The government’s past three attempts to make it punishable for people to conspire to commit a crime — even if they don’t act on the plan — has been so unpopular and widely criticized that the bills submitted to the Diet in 2003, 2004 and 2005 were scrapped without even a vote. The Abe administration’s latest attempt to revive the controversial scheme — in an amendment to the law against organized crime — seeks to win public support by characterizing it as anti-terrorism legislation, ostensibly narrowing the scope of its targets and adding more conditions to establishing a criminal case.
It is important to bolster measures to forestall acts of terrorism. Whether the planned legislation is the correct way to do so is a question that should be answered when it is submitted to the Diet for deliberation. Ordinary citizens and lawmakers alike should also be aware that the very nature of criminalizing the acts of plotting and preparing for crimes will result in greater surveillance of people’s activities by investigative authorities.
The government and the ruling coalition say the lack of such legislation keeps Japan out of sync with much of the rest of the world, pointing out that it is among only about a dozen countries that have yet to ratify a 2000 United Nations treaty aimed at fighting global organized crime because it lacks such a domestic law. Opponents say there’s no need for such blanket legislation since the Penal Code already provides for the punishment of people who prepare to commit a range of serious crimes such as murder and that these provisions should enable the nation to join the U.N. convention.
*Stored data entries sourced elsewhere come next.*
O 6.434 4.402 0.052
O 4.317 2.631 0.205
O 7.722 10.045 0.182
Si 9.386 10.056 0.156
O 6.832 1.802 0.317
O 1.503 7.499 0.494
O 9.982 0.513 0.616
Zn 8.808 2.066 0.635
Zn 0.304 5.872 0.604
Ga 6.276 0.125 0.749
O 2.142 10.459 0.797
H 2.145 2.353 0.866
In 5.345 5.945 0.924
O 9.35 5.958 1.064
O 6.584 7.586 1.137
O 9.985 8.961 1.2
In 0.943 0.878 1.601
In 8.546 7.56 1.972
Ga 0.873 8.594 1.997
O 8.892 3.225 2.166
O 0.847 4.764 2.176
O 6.052 10.8 2.499
O 4.313 5.426 2.609
Zn 4.612 9.434 2.818
Ga 10.496 3.681 2.87
Zn 2.592 4.344 2.901
O 2.589 8.479 2.887
O 5.949 2.889 3.094
O 10.806 7.444 3.134
O 0.599 10.257 3.083
O 0.304 2.04 3.17
O 3.557 10.932 3.423
Zn 7.772 2.49 3.525
O 3.166 2.74 3.66
O 8.062 8.573 3.721
Ga 5.532 4.537 3.78
Zn 3.55 7.062 3.824
O 6.988 5.672 3.936
Zn 7.35 10.338 3.902
In 4.948 1.306 3.996
Ga 2.166 10.019 4.107
O 8.533 0.846 4.245
Zn 0.525 5.958 4.173
O 5.053 8.203 4.311
O 10.224 4.477 4.56
O 2.401 5.702 4.56
In 10.601 0.692 4.684
In 9.861 8.285 4.822
Zn 6.768 7.411 4.944
Ga 2.546 2.239 5.278
O 6.117 10.957 5.293
O 1.671 0.629 5.395
O 7.208 3.129 5.544
O 4.775 4.66 5.461
In 8.274 4.941 5.485
O 2.51 9.084 5.659
O 10.549 9.899 5.796
O 8.604 6.966 5.886
O 4.253 1.932 5.998
O 0.205 6.998 6.018
Zn 5.007 9.378 5.979
Ga 3.11 5.013 6.224
O 10.056 1.877 6.346
In 7.867 1.252 6.385
O 1.821 3.582 6.382
Zn 10.822 3.654 6.426
Ga 1.764 7.729 6.628
Ga 5.559 3.513 6.75
O 6.213 7.968 6.936
O 9.429 4.79 7.313
O 2.925 6.484 7.27
In 1.96 10.572 7.265
Ga 9.966 6.638 7.468
O 8.13 10.522 7.494
O 6.619 4.921 7.605
O 4.182 10.157 7.57
Ga 4.497 0.968 7.718
O 6.116 1.858 7.654
Zn 10.002 9.898 7.685
O 3.975 4.009 7.909
Ga 7.505 8.843 7.917
O 2.726 1.318 8.215
O 1.523 8.692 8.224
O 9.224 8.15 8.26
Zn 10.319 1.694 8.42
Ga 2.364 3.097 8.438
Zn 5.686 6.604 8.365
O 0.298 0.047 8.49
O 8.463 2.245 8.476
Ga 7.919 4.039 8.646
O 0.362 6.178 8.714
O 0.518 3.282 8.773
Ga 6.796 1.485 9.437
In 2.271 6.968 9.385
O 4.325 7.619 9.423
Ga 10.742 4.729 9.649
O 6.826 9.076 9.626
O 5.008 0.702 9.691
In 4.737 9.595 9.772
O 6.592 3.324 9.937
Zn 4.809 4.119 9.866
O 8.913 4.958 9.921
Zn 0.89 9.681 10.028
O 3.107 3.063 10.235
O 6.247 6.104 10.409
O 3.432 5.582 10.571
O 2.814 10.131 10.726
O 7.641 0.705 10.862
O 10.273 10.366 10.859
In 3.092 1.145 10.953
In 8.328 9.65 10.953
O 1.362 8.012 11.066
Ga 7.892 5.864 11.233
O 0.498 5.014 11.309
Ga 4.747 6.727 11.314
O 9.733 2.546 11.412
Zn 2.314 4.276 11.521
O 8.929 7.322 11.668
Ga 10.539 0.929 11.843
O 1.238 1.638 11.948
In 7.713 2.648 11.854
O 4.749 8.515 11.987
O 5.672 2.515 12.327
In 0.122 6.934 12.353
Zn 10.539 3.87 12.605
O 7.582 4.651 12.585
In 2.678 8.952 12.711
O 7.573 9.495 12.883
O 3.563 1.108 13.025
O 4.543 5.724 13.046
O 9.894 0.08 13.419
O 2.421 4.186 13.446
O 2.172 6.888 13.366
Si 5.067 1.532 13.505
Ga 5.74 9.196 13.505
O 5.896 0.138 13.63
Zn 8.502 7.896 13.568
O 10.243 5.525 13.661
O 10.397 8.42 13.689
O 1.353 10.203 13.71
Zn 7.875 0.202 13.856
In 5.917 4.215 13.887
Si 3.091 5.639 13.872
In 1.877 2.042 13.987
O 8.185 2.116 14.028
O 10.829 2.705 14.122
Si 10.829 9.918 14.129
O 6.585 7.702 14.331
O 4.056 9.213 14.467
O 5.045 2.524 14.752
Si 9.447 2.577 14.974
Si 9.745 5.48 15.202
O 8.624 6.672 15.381
O 9.071 4.053 15.533
O 6.352 5.272 15.526
O 3.409 5.666 15.455
Si 6.963 6.72 15.58
O 10.417 10.064 15.705
O 2.057 2.031 15.971
Si 4.036 9.68 16.042
O 9.723 1.584 16.216
O 10.992 5.715 16.183
O 5.402 10.523 16.239
O 7.918 10.776 16.354
O 2.753 10.547 16.46
Si 9.521 0.036 16.629
O 4.407 3.735 16.977
Si 3.584 5.099 16.969
O 6.601 7.422 16.982
O 4.153 8.433 17.048
Si 2.465 1.016 17.128
Si 6.534 0.163 17.172
O 6.318 1.758 17.297
O 2.093 4.878 17.582
Si 0.598 5.486 17.653
Si 5.214 7.494 17.823
Si 4.991 2.534 17.854
O 4.428 6.095 17.938
O 3.8 1.44 17.973
O 1.278 0.895 18.226
O 9.89 10.791 18.17
O 0.67 6.96 18.323
O 10.632 4.535 18.548
O 6.551 10.52 18.659
Si 10.925 0.683 19.058
O 5.46 3.155 19.285
O 5.718 8.08 19.255
O 10.122 2.059 19.355
O 2.704 8.121 19.604
Si 1.298 7.327 19.749
Si 10.439 3.561 19.823
Si 5.93 9.594 19.824
O 4.43 10.03 20.283
O 0.254 10.942 20.448
O 3.249 3.864 20.46
Si 4.849 3.873 20.579
O 1.574 5.971 20.577
O 0.285 8.294 20.558
O 0.78 3.47 20.706
O 9.29 4.128 20.843
O 5.26 5.433 20.78
Si 3.429 8.89 20.84
Si 1.93 4.497 21.11
O 6.825 9.665 21.164
Si 0.678 9.669 21.331
O 4.204 7.769 21.735
O 2.264 9.634 21.678
O 5.3 3.059 21.893
Si 5.111 6.462 22.016
Si 9.026 3.874 22.417
O 6.629 6.895 22.355
O 7.848 2.793 22.588
O 6.168 0.74 22.713
O 2.074 4.625 22.714
O 10.913 9.713 22.735
Si 6.837 10.267 22.681
Si 6.327 2.327 22.876
O 9.009 7.898 23.074
O 8.408 10.476 23.052
O 10.378 3.417 23.184
O 8.538 5.255 23.203
O 4.457 5.674 23.302
Si 7.892 6.766 23.313
Si 9.53 9.399 23.451
O 6.138 9.303 23.759
Si 3.002 5.21 23.883
O 5.931 2.777 24.381
O 2.324 6.537 24.542
Si 10.767 3.556 24.765
O 7.442 6.792 24.895
O 3.135 4.035 24.996
O 9.836 9.543 25.03
O 2.99 0.99 25.146
O 2.814 9.166 25.054
O 1.038 2.672 25.228
O 10.816 5.119 25.219
O 9.302 3.157 25.483
In 6.137 8.488 25.585
Si 2.727 2.557 25.698
In 8.508 5.113 25.733
Si 2.682 7.652 25.652
Si 3.181 10.543 25.872
Si 5.801 2.918 25.971
O 4.235 7.317 26.145
O 4.796 10.288 26.305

A new version of the legislation reportedly prepared by the administration of Prime Minister Shinzo Abe for deliberation in the Diet this fall states it will target “organized crime groups” — an apparent response to criticism that “groups” identified as targets in the previous bills are so broadly defined that even businesses, citizens’ groups and labor unions could be targeted. The planned bill will punish people when they not only plot and agree to commit crimes but actually prepare to carry out the acts, for example, by raising funds or procuring the necessary equipment — after the previous versions raised concern, rather sarcastically, that people might be prosecuted for discussing and concurring to kill somebody they don’t like while drinking at a bar.
Critics of the plan charge that the legislation’s targets will remain vague as long as it’s the investigation authorities that determine what constitutes “organized crime groups,” and that the act of “preparing” for a crime would be subject to broad interpretation and could be applied to a wide range of activities. Such features, they say, would allow investigators to expand the law’s reach at their discretion.
Preparing to carry out grave crimes such as murder would be punishable by up to five years in prison. People could be punished by up to two years in jail for planning other types of crimes covered in the legislation, while plotting and preparing for petty offenses will not be punishable.
Under the Penal Code, people are in principle prosecuted for the act — or attempted act — of committing a crime. But people can be punished for preparing to commit certain serious crimes such as murder, kidnap for random, burglary, arson and counterfeiting. There are no legal provisions for penalizing the act of conspiring to commit a crime, aside from rare exceptions such as plotting an insurgency. The Japan Federation of Bar Associations has long criticized the government’s attempts to create a provision against conspiring to commit more than 600 types of crimes, saying it would shake the foundation of the nation’s penal law system.
Now the bill prepared by the Abe administration states that “preparing for terrorism and other organized crimes” will be penalized, although the broad range of crimes to be targeted, including such offenses as theft and fraud, will be unchanged from previous bills.
Lawmakers in Abe’s Liberal Democratic Party began calling for the legislation after 130 people were killed in multiple terrorist attacks in Paris last November. Officials are said to have readied the latest version of the legislation as early as last fall. The fact that the Abe administration waited so long to prepare it for deliberation in the Diet appears to reflect ongoing concerns over the legislation and the administration’s desire not to have a Diet debate on the bill affect popular support for the ruling coalition in the Upper House election in July.
The world has since been swept by a wave of terrorist attacks, including an incident in Dhaka in July that left 20 hostages, including seven Japanese, dead. With the ruling alliance having secured sweeping victories in the July election, it would not be surprising if the administration thinks that the legislation dressed up as an anti-terrorism measure would finally win public support, especially as there is a strong case for beefing up security against the threat of terrorism as Japan prepares to host the 2020 Summer Olympic Games.
If the administration submits the legislation in the Diet session this fall, its merits and potential problems should be scrutinized. One thing that seems certain is that the legislation will inevitably require the investigative authorities to step up their public surveillance activities. The police and prosecutors were recently given more surveillance tools when the enactment of relevant laws for reform of the criminal justice system in May enabled them to use wiretapping in a wider range of criminal investigations. The legislation, if enacted, will likely prompt investigators to use such tools more often. Lawmakers involved in discussing the bill must be cognizant of the possible consequences.